Can someone confirm if there is an easy command that allows for this kind of thing? Apologies if this is something super straight forward. I'm new to command line and it's been a steep curve. Appreciate any help and feedback you can provide.


Solution

  • #!/bin/sh
    
    set -eu
    
    SFTP_SERVER="sftp.location.com"
    SFTP_USER="user"
    SFTP_DIR="/csv"
    
    DEST=$(basename $SFTP_DIR) ## defines directory based on where my current directory is and the sftp folder name
    
    mkdir -p "$DEST" ## makes new directory based on basename and the month found in the downloaded folder
    
    lftp sftp://$SFTP_USER@$SFTP_SERVER:$SFTP_DIR/ -e "lcd '$DEST'; mirror; bye"
    
    ACCT_BREAKDOWNS=$(find "$DEST" -mindepth 1 -maxdepth 1 -type d) ## defines the month folders based on going 1 folder in from the sftp folder name
    YEAR=$(TZ=UTC-24 date +%Y -d "-1 month") ## defines the year for the folders created, ensuring that it creates a new folder when we enter the new year
    for ACCT_BREAKDOWN in $ACCT_BREAKDOWNS; do
            ACCT=$(basename "$ACCT_BREAKDOWN" | sed -E -e 's/_(.2|.1|.3)$//') ## strips folders to just show client name
    
            DATES=$(find "$ACCT_BREAKDOWN" -mindepth 1 -maxdepth 1 -type d -printf "%f\n") ## prints out a list of client names, with a separate one for each line
            #DATES="09 10" ## would be used to specify clear dates
            for DATE in $DATES; do
                    mkdir -p "account/$ACCT/$YEAR-$DATE" ##create directory based on the client name after filename is stripped)
    
                    for FILE in $(find "$ACCT_BREAKDOWN/$DATE" -type f); do ##  works on files that are in the sftp folder and date sub folder.

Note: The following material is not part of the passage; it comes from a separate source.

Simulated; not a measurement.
{"formula": "YAgTe2", "space_group": "P-42_1m", "property": "point defect", "of": {"defect": "interstitial H"}, "method": {"name": "HSE06 supercell at one k-point, with the atoms held where r²SCAN+rVV10 left them after a search in PBEsol, and corrected for its size", "program": "VASP 6.6.1, with our DFT code for the band gap and the permittivities, and pydefect 0.10.1 for the correction", "known_error": "Hydrogen's levels were 0.09 eV from measured ones on average in eight semiconductors."}, "notes": ["Charges from +1 to −1 were calculated, in a supercell of 48 atoms whose images lie 10.1 Å apart. There, at one mean-value k-point, away from Γ, VASP relaxed ten defect structures with PBEsol, and then, with r²SCAN+rVV10, the best at each charge that the defect held. A relaxation stops, often at its first step in the second functional, once it is predicted to gain under 4 meV more in the first or 8 meV in the second, and that gain is counted. One that runs out of steps may have up to 50 meV left. The size correction (after Kumagai and Oba) uses a static permittivity of 16.3 to 17.8 by axis.", "Only its likeliest places were calculated, so a lower one may have been missed. Only the nearest neighbours are listed, so longer bonds may be left out.", "The remaining notes are on the crystal's structure and ground state.", "r²SCAN+rVV10 puts Cu's and Ag's filled d levels too high, so such a compound's gap is typically 0.6 to 1.1 eV too narrow, and can close."], "caution": "The crystal's structure or ground state is in some doubt; see the notes after the results.", "values": {"host_band_gap_eV": 1.45, "stable_charges": [1, -1], "transition_levels": [{"charges": "+1/-1", "above_valence_band_eV": 0.71, "below_conduction_band_eV": 0.74}]}, "structure": {"cell": {"a": 7.114, "c": 4.633}, "sites": [["Ag", "2a", 0, 0, 0], ["Y", "2c", 0, 0.5, 0.2001], ["Te", "4e", 0.2026, 0.7026, 0.7129]], "relaxed_in": "r²SCAN+rVV10", "starting_structure": "a calculated one from the Materials Project"}, "ground_state": {"method": "r²SCAN+rVV10", "program": "our DFT code", "energy_above_hull_meV_per_atom": 2, "magnetic_order": "none"}, "notes_on_the_results": {"notes": ["VASP then ran HSE06 on three of the defect's structures and on the perfect cell, with the atoms held. Those are the states that were stable in r²SCAN or might become so, and the hybrid hasn't tested any other charge. The valence-band top is the perfect cell's highest level, moved by r²SCAN's step from its k-point to the true top, and the gap of 1.4 eV is HSE06's by our DFT code. These values leave out spin–orbit coupling, which narrows the ground state's gap by 0.03 eV.", "As the Fermi level rises through the gap, the defect's charge goes from +1 to −1. (+1/−1) lies 0.71 eV above the valence-band top and 0.74 eV below the conduction-band bottom. It takes more than one electron at once (negative U), and there the charge 0 lies 0.21 eV higher.", "Counting from the valence-band top, the study from r²SCAN+rVV10's energies, in the same gap, has (+1/−1) at 0.66 eV.", "At a charge of +1, it has 1 Te at 1.76 Å and 1 Ag at 2.00 Å. At a charge of −1, it has 1 Ag at 1.82 Å and 1 Y at 1.98 Å.", "The remaining notes are on the crystal's structure and ground state.", "Only estimates put some other structures of this formula higher, so one may still be lower. They rest on stored DFT results in our DFT code's r²SCAN, shifted by a fit to the scale of our DFT code's r²SCAN+rVV10. Only the shift depends on structures that a learned potential relaxed."]}, "run_times": {"this_property": ["Our DFT code, r²SCAN single point, 2 runs (8 atoms): 10 s (48 k-points) and 25 s (160 k-points) on 4 vCPUs.", "Our DFT code, r²SCAN single point with band energies, 5 runs (8 atoms): from 9 s (48 k-points, bands at 6 k-points) to 16 s (48 k-points, bands at 46 k-points) on 4 vCPUs, summing to 64 s.", "Our DFT code, HSE06 single point with band energies (8 atoms, 64 k-points, bands at 2 k-points): 65 s on 16 vCPUs (AMD EPYC).", "Our DFT code, r²SCAN DFPT Γ-point phonons, permittivity and Born charges with their ground state (8 atoms, 90 k-points, further k-points of its own for the field's response): 65 s on 16 vCPUs (AMD EPYC).", "pydefect, finite-size charge corrections, 12 runs: 2 to 3 s each on 4 vCPUs, summing to 26 s.", "Its runs, timed or not, include those on the perfect crystal, and the semilocal search for the defect's structures."]}}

                            ln -f -t "account/$ACCT/$YEAR-$DATE" "$FILE" ## creates a hard link between the csv folder and account folder, placing files in a folder that match their client name and the right month.
                    done
            done
    done
    
    rclone sync account/ remote:folder/folder ## syncs folder layout to gdrive
    
    TODAY=$(date)
    echo "$TODAY    global  script" > ~/error-log/log/log.tsv ## creates a tsv which is used a reference to what failed on my cronjobs
    
    exit